=== DOCUMENT PASSAGE ===

MCC Brussels has so far relied on an exemption that states it does not have to disclose financial figures for the first two years after joining the registry, which it did in January 2024.
However, CEO claims that MCC Brussels should have registered sooner, given it has been lobbying on EU policy since it launched in late 2022.
At the time of its launch, chair Balázs Orbán stated that MCC Brussels would “attempt to acquaint European policymakers with its distinct approach toward the political, socioeconomic, and cultural issues of our time”, and it published a briefing in January 2023 calling for “a total overhaul of EU policies” on innovation and regulation.
EU rules state that any group “organising or participating in meetings, conferences or events” or “preparing or commissioning policy and position papers” should join the transparency register.
“The fact that they only joined the transparency register as late as in January 2024 does not justify bypassing basic transparency obligations,” the CEO complaint states. MCC Brussels told DeSmog that it was unable to join the register until its status as an independent legal entity was confirmed.
The European Commission will now decide whether to launch an investigation following the complaint, although a final decision would not be expected for several months.
A spokesperson for MCC Brussels said that the group “has been open about its intents and purposes since we set foot in the city” and that it has “complied with all the relevant requirements of the transparency register.”
When previously asked by DeSmog about the funding sources of MCC Brussels, its executive director Frank Furedi said that he maintained “complete independence” over its output and agenda.
He added that he would be “prepared to take money from the devil, because I think I’ve got enough integrity, that you know, I’m not going to play to their tune.”
NGOs Under the Spotlight
The complaint comes at a moment of growing tension over the funding of advocacy groups in the EU. Over recent months, right-wing parties in the European Parliament and countries including Hungary have escalated calls for the EU to remove funding for NGOs that lobby the bloc.

=== BRIEF ===
Use the passage on the MCC Brussels transparency complaint to answer these questions.
(a) In which month and year did MCC Brussels join the registry?
(b) On what two subjects did its January 2023 briefing call for "a total overhaul of EU policies"?
(c) What position does Frank Furedi hold at MCC Brussels?

=== DATASET EXCERPT ===
Q: What does HISS give for oxygen vacancy near the a-SiO2/a-InGaZnO4 interface (model 2) (within non-crystalline InGaZnO4, 1.3 Å from interface no. 2) (remark: one site in one model; shallow levels aren't counted; a lower structure may be missing)?
A: The stable charge state q at EF = EV (amorphous InGaZnO4) is 2 e and the thermodynamically stable charge state for EF at the a-InGaZnO4 CBM is 0.00 e.

Q: What does HSE06 hybrid DFT give for Ga-site Al with added F close to the a-Al2O3/a-InGaZnO4 interface (within non-crystalline InGaZnO4, 2.2 Å from interface no. 1) (remark: one site in one model; shallow levels aren't counted)?
A: The stable charge state q at EF = EV (amorphous InGaZnO4) is 1 e and the thermodynamically stable charge state for EF at the a-InGaZnO4 CBM is -1 e.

=== ANSWER FOR THIS EXERCISE ===
(a) MCC Brussels joined the registry in January 2024.
(b) The briefing called for an overhaul of EU policies on innovation and regulation.
(c) Frank Furedi is its executive director.